March 12 @ 6:00 pm - 8:00 pm

Join us for a talk with Gabriela Cano who will talk about Queer Atmospheres and Festive Male Travesties in XX Century Modernizing Mexico City.

The talk will be held on March 12th from 6 PM to 8 PM in room 802 of the International Affairs Building – 420 West 118th Street.

Gabriela Cano is a historian of twentieth century Mexico. She is based in Mexico City where she is Professor at El Colegio de México. Her publications focus on the history of gender and sexualities in Mexico. She has authored Se llamaba Elena Arizmendi (Tusquets, 2010) and coauthored Amalia de Castillo Ledón. Entre las letras, el poder y la diplomacia (Ciudad Victoria, 2016). She coedited Historia de las mujeres en España y América Latina (Madrid, Cátedra, 2006) Gender, power and politics in Modern Mexico (Duke University Press, 2006).
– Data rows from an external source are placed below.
Relaxed structures: Sc4Se3Te3

One point defect at a time was put into a sheet of Sc4Se3Te3: Se vacancy (6-fold site); Te-on-Se antisite (6-fold site); Se-on-Te antisite (3-fold site). The perfect cell has 20 atoms. Its lattice was held, and the atoms relaxed.

A sheet of Sc4Se3Te3, relaxed in PBE (VASP):
20
Lattice="0 -8.0324 0 6.9702 4.0162 0 0 0 19.7346" pbc="T T F"
Te 4.655 -4.016 6.47
Te 4.655 0 6.47
Se 1.15 -6.024 6.689
Se 1.15 -2.008 6.689
Sc 2.233 -4.016 7.974
Sc 2.233 0 7.974
Sc 5.896 -2.008 8.062
Sc 5.896 2.008 8.062
Se 0 -4.016 9.867
Te 3.485 -2.008 9.867
Se 0 0 9.867
Te 3.485 2.008 9.867
Sc 1.074 -6.024 11.673
Sc 1.074 -2.008 11.673
Sc 4.737 -4.016 11.76
Sc 4.737 0 11.76
Se 5.82 -2.008 13.045
Se 5.82 2.008 13.045
Te 2.316 -4.016 13.265
Te 2.316 0 13.265

A neutral Se vacancy (6-fold site) in a sheet of Sc4Se3Te3, 20-atom cell, relaxed in PBE (VASP):
19
Lattice="0 -8.0324 0 6.9702 4.0162 0 0 0 19.7346" pbc="T T F"
Te 4.669 0 6.423
Te 4.676 -4.016 6.519
Se 1.141 -6.045 6.734
Se 1.141 -1.987 6.734
Sc 2.23 -4.016 7.979
Sc 2.3 0 7.966
Sc 5.874 -1.96 8.062
Sc 5.874 1.96 8.062
Se 0 -4.016 9.867
Te 3.485 -2.008 9.867
Te 3.485 2.008 9.867
Sc 1.096 -5.977 11.672
Sc 1.096 -2.056 11.672
Sc 4.67 -4.016 11.768
Sc 4.741 0 11.756
Se 5.829 -2.029 13.001
Se 5.829 2.029 13.001
Te 2.294 0 13.216
Te 2.301 -4.016 13.312

A neutral Te-on-Se antisite (6-fold site) in a sheet of Sc4Se3Te3, 20-atom cell, relaxed in PBE (VASP):
20
Lattice="0 -8.0324 0 6.9702 4.0162 0 0 0 19.7346" pbc="T T F"
Te 4.654 0 6.335
Te 4.642 -4.016 6.444
Se 1.157 -6.011 6.661
Se 1.157 -2.022 6.661
Sc 2.285 0 7.893
Sc 2.235 -4.016 7.973
Sc 5.869 -1.957 7.983
Sc 5.869 1.957 7.983
Se 0 -4.016 9.867
Te 3.485 -2.008 9.867
Te 0 0 9.867
Te 3.485 2.008 9.867
Sc 1.101 -5.973 11.752
Sc 4.686 -4.016 11.842
Sc 1.101 -2.06 11.752
Sc 4.735 0 11.762
Se 5.813 -1.995 13.074
Se 5.813 1.995 13.074
Te 2.328 0 13.291
Te 2.316 -4.016 13.399

A neutral Se-on-Te antisite (3-fold site) in a sheet of Sc4Se3Te3, 20-atom cell, relaxed in PBE (VASP):
20
Lattice="0 -8.0324 0 6.9702 4.0162 0 0 0 19.7346" pbc="T T F"
Te 4.659 -4.016 6.454
Se 1.148 -6.032 6.681
Se 1.148 -2.001 6.681
Se 4.66 0 6.763
Sc 2.291 0 7.946
Sc 2.234 -4.016 7.958
Sc 5.872 -1.971 8.031
Sc 5.872 1.971 8.031
Se 6.969 4.016 9.84
Te 3.481 -6.016 9.862
Se 0.005 -4.016 9.856
Te 3.481 -2.017 9.862
Sc 1.068 -6.03 11.658
Sc 1.068 -2.002 11.658
Sc 4.735 0 11.748
Sc 4.744 -4.016 11.751
Se 5.818 -2.005 13.036
Se 5.818 2.005 13.036
Te 2.313 -4.016 13.245
Te 2.316 0 13.252

Relaxed structures: GeHf2O6

In GeHf2O6, a fraction x of the Ge atoms was replaced by Zr. Every composition used one cell of 18 atoms with 2 of these sites, and the atoms and the lattice relaxed.

GeHf2O6 (C222), relaxed in r2SCAN (VASP):
{"group": "C222", "cell": {"a": 5.998, "b": 10.032, "c": 6.482}, "sites": [["Ge", "2b", 0, 0.5, 0], ["Hf", "4k", 0.25, 0.25, 0.325], ["O", "4h", 0, 0.2057, 0.5], ["O", "8l", 0.1675, 0.4001, 0.155]]}

ZrGeHf4O12 (I222), relaxed in PBE (GPAW):
{"group": "I222", "cell": {"a": 6.109, "b": 10.475, "c": 13.325}, "sites": [["Ge", "2d", 0, 0.5, 0], ["Hf", "8k", 0.2152, 0.2542, 0.1647], ["O", "8k", 0.0551, 0.2107, 0.7639], ["O", "8k", 0.1657, 0.4023, 0.0774], ["O", "8k", 0.1842, 0.3906, 0.584], ["Zr", "2b", 0, 0.5, 0.5]]}

ZrHf2O6 (C222), relaxed in r2SCAN (VASP):
{"group": "C222", "cell": {"a": 6.138, "b": 10.698, "c": 6.763}, "sites": [["Hf", "4k", 0.25, 0.25, 0.3341], ["O", "4h", 0, 0.2152, 0.5], ["O", "8l", 0.1797, 0.3919, 0.1681], ["Zr", "2b", 0, 0.5, 0]]}

ZrHf2O6 (C222), relaxed in PBE (GPAW):
{"group": "C222", "cell": {"a": 6.209, "b": 10.759, "c": 6.822}, "sites": [["Hf", "4k", 0.25, 0.25, 0.3334], ["O", "4h", 0, 0.2141, 0.5], ["O", "8l", 0.1777, 0.3927, 0.1665], ["Zr", "2b", 0, 0.5, 0]]}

Her research has appeared in journals and edited volumes published in Mexico, the United States, Spain and Brazil. Her current interests include the history of feminism and in Mexico and Latin America. She has served as director of the Gender Studies Program at El Colegio de México and has held visiting academic positions at Stanford University and Columbia University.  During the 2019 Spring  semester she is Tinker Visiting Professor at ILAS.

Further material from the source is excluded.